- _PROBLEM_
From the travel account about Churchill, list each sentence that ends with an exclamation point or a question mark, in order.

+++ EXTRACT PROVIDED

I recently travelled to Churchill on the edge of Hudson Bay. I am always mesmerized by nature and particularly enjoy observing animals in their natural habitat. With the uncertainty of borders being open for the 2021 bear season, I had a rare opportunity to secure space for a small group to experience the annual polar bear migration. And what an experience it was!
The town of Churchill is much smaller than I had anticipated. Absolutely everything is within walking distance but venturing out on your own is not advisable. Yes, the very first bear I saw was right in the middle of town by the train station! Was he hitching a ride out of town? Our driver was quite happy to place a call to the 24/7 emergency bear alert hotline which would initiate a patrol team to immediately arrive on scene and scare the bear away.
Bears that persistently return to town are captured by the patrol team and placed in the Polar Bear Holding Facility, better know as “Polar Bear Jail”. Depending on the timing of their capture, the bears are either held in the facility until the ice freezes and released on the ice or transported further north with hopes of them not returning to town.

++++++
+++ PROVIDED MATERIAL

DFT results

Rh<sub>2</sub>LaP<sub>2</sub> in P4/nmm, No. 129, (100) face, film 8.3 angstroms in thickness by HISS -> density of states within about 0.2 eV of the Fermi energy 0.218 states/eV per atom
HfTi2Se, (110) film, about 10 Å thick (on the ordered crystal's own axes) by r2SCAN -> density of states within about 0.2 eV of the Fermi energy 0.653 states/eV per atom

{"formula": "WMoS3Te", "case": "sheet, +1.6% biaxial strain in its plane", "xc": "GGA-PBEsol", "remark": "doubtful", "electron affinity (EA) [eV]": 4.60}
{"formula": "WMoO6", "case": "sheet, +2% biaxial strain in its plane", "xc": "PBE0@PBE", "remark": "doubtful", "electron affinity (EA) [eV]": 6.46}
{"formula": "Sb2SeS2", "case": "sheet, -1.5% biaxial strain in its plane", "xc": "PBEsol+D3(BJ)", "electron affinity (EA) [eV]": 4.24}
{"formula": "InSiTe3", "case": "sheet, +1.5% biaxial strain in its plane", "xc": "LDA", "electron affinity (EA) [eV]": 4.62}
{"formula": "WMo2S6", "case": "ultrathin sheet, under an in-plane biaxial strain of +1.5%", "xc": "HSE", "electron affinity (EA) [eV]": 4.45}
{"formula": "Sn2ZrS6", "case": "ultrathin sheet", "xc": "HSEsol", "electron affinity (EA) [eV]": 5.55}
{"formula": "ordered SnSe0.5Te0.5", "case": "ultrathin sheet", "xc": "r²SCAN", "electron affinity (EA) [eV]": 3.46}
{"formula": "CdGe5O6", "case": "sheet", "xc": "GGA-PBEsol", "remark": "doubtful", "electron affinity (EA) [eV]": 3.55}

## PtNiSi in P4/nmm, indium dopant on a silicon site, 1-in-8 replacement
BEEF-vdW results
density of states N(E) averaged over approximately EF ± 0.4 eV: 0.211 states/eV per atom

## Ta2Nb4C3 in Cm, neutral missing niobium atom (site 3 of 4), 27-atom simulation cell
DFT (PBEsol) results
density of states N(E) averaged over approximately EF ± 0.4 eV: 0.498 states/eV per atom

## TiRuIrSn in I-4m2, aluminum dopant on a tin site, 1-in-8 replacement
HISS results
remark: doubtful: the cell isn't fully relaxed
density of states N(E) averaged over approximately EF ± 0.4 eV: 0.185 states/eV per atom

## ordered Hf2In0.5Ga0.5C in C2/m
DFT (PBEsol) results
density of states N(E) averaged over approximately EF ± 0.4 eV: 0.290 states/eV per atom
mixing energy relative to Hf2GaC and Hf2InC in the P63/mmc structure: 10.66 meV/atom

## ordered Ge0.5Si5.5C in Cm, neutral missing carbon atom (site 1 of 2), 28-atom simulation cell
MS-PBEl results
remark: doubtful: a label or description may not fit the structure that was computed
density of states N(E) averaged over approximately EF ± 0.4 eV: 0.131 states/eV per atom

## Cu5Al in P3m1, Zn substituting for Al (site 1 of 2), 25% Zn
DFT (r2SCAN) results
density of states N(E) averaged over approximately EF ± 0.4 eV: 0.295 states/eV per atom

## In3Bi3Se7S in R3m
DFT (r2SCAN) results
density of states N(E) averaged over approximately EF ± 0.4 eV: 0.240 states/eV per atom
mixing energy relative to In3Bi3Se8 and In3Bi3S8 in the R-3m structure: 2.103 meV/atom

## TiIrAl3 in Pm-3m, neutral missing iridium atom, 30-atom simulation cell
DFT (LDA) results
density of states N(E) averaged over approximately EF ± 0.4 eV: 0.881 states/eV per atom
total magnetic moment per cell: 0.001 μB
largest single-site spin moment (m_max): 0.001 μB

Crystal; Space group; Functional; Result
Pr3Ni4Ge4; Immm; r²SCAN; "shortest Ni–Ge distance 2.35 Å; shortest Pr–Ge distance 3.11 Å; shortest Pr–Ni distance 3.12 Å"
Tl5BiS4; C2/m; r2SCAN+rVV10; CBM effective mass 0.30 m_e
AuAlSn; P4/nmm; r²SCAN; "hyperbolic window width 0.00 eV; mean ε2 over 800–2500 nm (interband only, no Drude term) 32"
SrMgRh2Ga2; P-3m1; r²SCAN; "ħω_p (intraband, unscreened) 3.83 eV; minimum unscreened plasma energy over polarizations 1.70 eV; lowest plasmon frequency 13.40 eV; negative of the ratio of the real to the imaginary part of the permittivity at 633 nm 0.32; opaque-surface solar absorptance α_sol 41 %; visible light transmittance of a 10 nm film 36 %"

{"compound": "trigonal IrKTe₂", "space_group": "P3̄m1", "method": "r2SCAN", "calculated VBM–CBM gap [eV]": 1.11}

Calculated properties

tetraindium tritelluride (In₄Te₃) (Pnnm)
functional: r²SCAN+rVV10
conduction-band density-of-states effective mass: 0.23 m_0
conduction band effective density of states N_c at room temperature: 2.9e+18 per cm³
energy difference between the first and second conduction bands: 0.14 eV
effective mass of holes: 0.21 m_0
m_h* (DOS): 0.37 m_0
N_v at room temperature: 5.7e+18 per cm³

Cs₃S₆TbY₂ (C2/m)
functional: r²SCAN+rVV10
conduction-band density-of-states effective mass: 1.2 m_0
conduction band effective density of states N_c at room temperature: 3.2e+19 per cm³
energy difference between the first and second conduction bands: 0.57 eV
effective mass of holes: 1.0 m_0
m_h* (DOS): 1.9 m_0
N_v at room temperature: 6.8e+19 per cm³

++++++

- _TASK ANSWER_
- And what an experience it was!
- Yes, the very first bear I saw was right in the middle of town by the train station!
- Was he hitching a ride out of town?